One of these mornings Anne Morgan Ober was missing from the group on Snake Hill. Nobody was concerned. She was 9 months pregnant and could do things like miss a Sunday morning get together.
The baby was being born, her sixth child, to be named Thomas. She knew as soon as she saw him that his life would be hard, but that he would leave a legacy for the world.
Thomas Ober had seven siblings, including the twins Johannah and Johathan. He was married at 22 to the beautiful Abigail Pitman, who was born in the town adjacent to Beverly, in 1740.
Thomas and Abigail had twelve children. They named one Hezekiah after Thomas's father and brother. And another Andrew, meaning a strong man, after the brother of Simon Peter, the Apostle of the Lord.

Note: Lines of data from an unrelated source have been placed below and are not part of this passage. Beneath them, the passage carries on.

Relaxed crystal structures

Nb2In2C (P-3m1), relaxed in r2SCAN:
{"group": "P-3m1", "cell": {"a": 3.223, "c": 9.736}, "sites": [["C", "1a", 0, 0, 0], ["Nb", "2d", "1/3", "2/3", 0.1198], ["In", "2d", "2/3", "1/3", 0.3656]]}

Nb2In2C (P63/mmc), relaxed in r2SCAN:
{"group": "P6_3/mmc", "cell": {"a": 3.205, "c": 19.977}, "sites": [["C", "2a", 0, 0, 0], ["Nb", "4f", "1/3", "2/3", 0.0593], ["In", "4f", "1/3", "2/3", 0.6793]]}

InNb2CS2 (R-3m), relaxed in r2SCAN:
{"group": "R-3m", "cell": {"a": 3.305, "c": 34.111}, "sites": [["In", "3a", 0, 0, 0], ["C", "3b", 0, 0, 0.5], ["S", "6c", 0, 0, 0.0848], ["Nb", "6c", 0, 0, 0.2008]]}

Nb4InB6S2 (P-6m2), relaxed in r2SCAN:
{"group": "P-6m2", "cell": {"a": 3.159, "c": 18.926}, "sites": [["B", "1c", "1/3", "2/3", 0], ["B", "1e", "2/3", "1/3", 0], ["Nb", "2g", 0, 0, 0.0868], ["B", "2h", "1/3", "2/3", 0.175], ["B", "2i", "2/3", "1/3", 0.1724], ["Nb", "2g", 0, 0, 0.258], ["S", "2h", "1/3", "2/3", 0.3454], ["In", "1d", "1/3", "2/3", 0.5]]}

GaNbSi2N4 (P-6m2), relaxed in r2SCAN:
{"group": "P-6m2", "cell": {"a": 2.946, "c": 12.275}, "sites": [["Nb", "1a", 0, 0, 0], ["N", "2h", "1/3", "2/3", 0.104], ["Si", "2h", "1/3", "2/3", 0.2409], ["N", "2i", "2/3", "1/3", 0.2881], ["Ga", "1f", "2/3", "1/3", 0.5]]}

Ti4Nb2InB10S2 (P-6m2), relaxed in r2SCAN:
{"group": "P-6m2", "cell": {"a": 3.087, "c": 25.214}, "sites": [["B", "1c", "1/3", "2/3", 0], ["B", "1e", "2/3", "1/3", 0], ["Ti", "2g", 0, 0, 0.0634], ["B", "2h", "1/3", "2/3", 0.1266], ["B", "2i", "2/3", "1/3", 0.1262], ["Ti", "2g", 0, 0, 0.1902], ["B", "2h", "1/3", "2/3", 0.2524], ["B", "2i", "2/3", "1/3", 0.2515], ["Nb", "2g", 0, 0, 0.3182], ["S", "2h", "1/3", "2/3", 0.3844], ["In", "1d", "1/3", "2/3", 0.5]]}

Ti4Nb2CdB10S2 (P-6m2), relaxed in r2SCAN:
{"group": "P-6m2", "cell": {"a": 3.077, "c": 25.43}, "sites": [["B", "1c", "1/3", "2/3", 0], ["B", "1e", "2/3", "1/3", 0], ["Ti", "2g", 0, 0, 0.0627], ["B", "2h", "1/3", "2/3", 0.1256], ["B", "2i", "2/3", "1/3", 0.1253], ["Ti", "2g", 0, 0, 0.1888], ["B", "2h", "1/3", "2/3", 0.2503], ["B", "2i", "2/3", "1/3", 0.2499], ["Nb", "2g", 0, 0, 0.3159], ["S", "2h", "1/3", "2/3", 0.3816], ["Cd", "1d", "1/3", "2/3", 0.5]]}

Ti4Nb2SnB10S2 (P-6m2), relaxed in r2SCAN:
{"group": "P-6m2", "cell": {"a": 3.095, "c": 25.069}, "sites": [["B", "1c", "1/3", "2/3", 0], ["B", "1e", "2/3", "1/3", 0], ["Ti", "2g", 0, 0, 0.0637], ["B", "2h", "1/3", "2/3", 0.1272], ["B", "2i", "2/3", "1/3", 0.1267], ["Ti", "2g", 0, 0, 0.191], ["B", "2h", "1/3", "2/3", 0.2535], ["B", "2i", "2/3", "1/3", 0.2525], ["Nb", "2g", 0, 0, 0.3197], ["S", "2h", "1/3", "2/3", 0.3861], ["Sn", "1d", "1/3", "2/3", 0.5]]}

Ti4Nb2CdB10O2 (P-6m2), relaxed in r2SCAN:
{"group": "P-6m2", "cell": {"a": 3.027, "c": 23.722}, "sites": [["B", "1c", "1/3", "2/3", 0], ["B", "1e", "2/3", "1/3", 0], ["Ti", "2g", 0, 0, 0.0678], ["B", "2h", "1/3", "2/3", 0.1358], ["B", "2i", "2/3", "1/3", 0.1353], ["Ti", "2g", 0, 0, 0.2039], ["B", "2h", "1/3", "2/3", 0.2706], ["B", "2i", "2/3", "1/3", 0.2702], ["Nb", "2g", 0, 0, 0.3407], ["O", "2h", "1/3", "2/3", 0.3915], ["Cd", "1d", "1/3", "2/3", 0.5]]}

Ti4Nb2HgB10O2 (P-6m2), relaxed in r2SCAN:
{"group": "P-6m2", "cell": {"a": 3.028, "c": 24.197}, "sites": [["B", "1c", "1/3", "2/3", 0], ["B", "1e", "2/3", "1/3", 0], ["Ti", "2g", 0, 0, 0.0664], ["B", "2h", "1/3", "2/3", 0.1331], ["B", "2i", "2/3", "1/3", 0.1326], ["Ti", "2g", 0, 0, 0.1998], ["B", "2h", "1/3", "2/3", 0.2651], ["B", "2i", "2/3", "1/3", 0.2651], ["Nb", "2g", 0, 0, 0.3342], ["O", "2h", "1/3", "2/3", 0.3831], ["Hg", "1d", "1/3", "2/3", 0.5]]}

Hf2Ti2Nb2CdB10O2 (P-6m2), relaxed in r2SCAN:
{"group": "P-6m2", "cell": {"a": 3.084, "c": 24.099}, "sites": [["B", "1c", "1/3", "2/3", 0], ["B", "1e", "2/3", "1/3", 0], ["Ti", "2g", 0, 0, 0.0663], ["B", "2h", "1/3", "2/3", 0.1314], ["B", "2i", "2/3", "1/3", 0.1313], ["Nb", "2g", 0, 0, 0.2009], ["B", "2h", "1/3", "2/3", 0.2701], ["B", "2i", "2/3", "1/3", 0.2735], ["Hf", "2g", 0, 0, 0.3438], ["O", "2h", "1/3", "2/3", 0.3918], ["Cd", "1d", "1/3", "2/3", 0.5]]}

Ti4Nb2SnB10S2 (P-3m1), relaxed in r2SCAN:
{"group": "P-3m1", "cell": {"a": 3.089, "c": 51.349}, "sites": [["Sn", "2c", 0, 0, 0.0301], ["S", "2c", 0, 0, 0.0895], ["Nb", "2d", "1/3", "2/3", 0.122], ["B", "2c", 0, 0, 0.1543], ["B", "2d", "2/3", "1/3", 0.1547], ["Ti", "2d", "1/3", "2/3", 0.1848], ["B", "2c", 0, 0, 0.2159], ["B", "2d", "2/3", "1/3", 0.2162], ["Ti", "2d", "1/3", "2/3", 0.2471], ["B", "2c", 0, 0, 0.278], ["B", "2d", "2/3", "1/3", 0.2782], ["Ti", "2d", "1/3", "2/3", 0.3092], ["B", "2c", 0, 0, 0.3401], ["B", "2d", "2/3", "1/3", 0.3403], ["Ti", "2d", "1/3", "2/3", 0.3714], ["B", "2c", 0, 0, 0.4019], ["B", "2d", "2/3", "1/3", 0.4018], ["Nb", "2d", "1/3", "2/3", 0.4343], ["S", "2d", "2/3", "1/3", 0.4668]]}

Ti4Nb2SnB10S2 (P-6m2), relaxed in r2SCAN:
{"group": "P-6m2", "cell": {"a": 3.085, "c": 26.536}, "sites": [["B", "1c", "1/3", "2/3", 0], ["B", "1e", "2/3", "1/3", 0], ["Ti", "2g", 0, 0, 0.0601], ["B", "2h", "1/3", "2/3", 0.1203], ["B", "2i", "2/3", "1/3", 0.12], ["Ti", "2g", 0, 0, 0.1808], ["B", "2h", "1/3", "2/3", 0.2395], ["B", "2i", "2/3", "1/3", 0.2395], ["Nb", "2g", 0, 0, 0.3024], ["S", "2h", "1/3", "2/3", 0.3653], ["Sn", "1b", 0, 0, 0.5]]}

The story of Andrew is the tragic one. Born in 1754, in Beverly, married in 1797 to Susanna Gale, and had a beautiful child Lydia Ober in 1801, right after the turn of the century. Nothing could be better. Until Lydia got sick. At just 5 years old, Lydia died quietly on a cold day in April of 1806.
Five months before the death of their beloved child, they had another. They named her Lydia as well, in an effort to carry on the life and soul of the child they had lost.
Lydia met an honest and good man named Col. Ezra Batchelder. He loved her instantly and pursued her in such a beautiful romance that it could only have been the hand of the Master himself. They were married on Snake Hill on the 20th of June, 1826. Their four children were everything they wanted and more.
Unfortunately, the sickness that took Lydia's sister of the same name latched onto Ezra's Lydia at the age of 36 and ended her life. Colonel Ezra was heartbroken. Shattered. His children thought he was going to waste away in sadness.
Until he met Elizabeth Smith, who helped him heal and showed him that he didn't have to be alone. He married her at the urging of his children, feeling that Lydia wouldn't want him to be alone.
They were a perfect couple. But tragedy stroke again. Elizabeth was killed in an accident. Everyone I love dies! Ezra must have thought.
Seven years later, he married again, to Harriet Etheridge who stayed with him until he died in 1876, in Beverly Massachusetts, where his grave can be found today.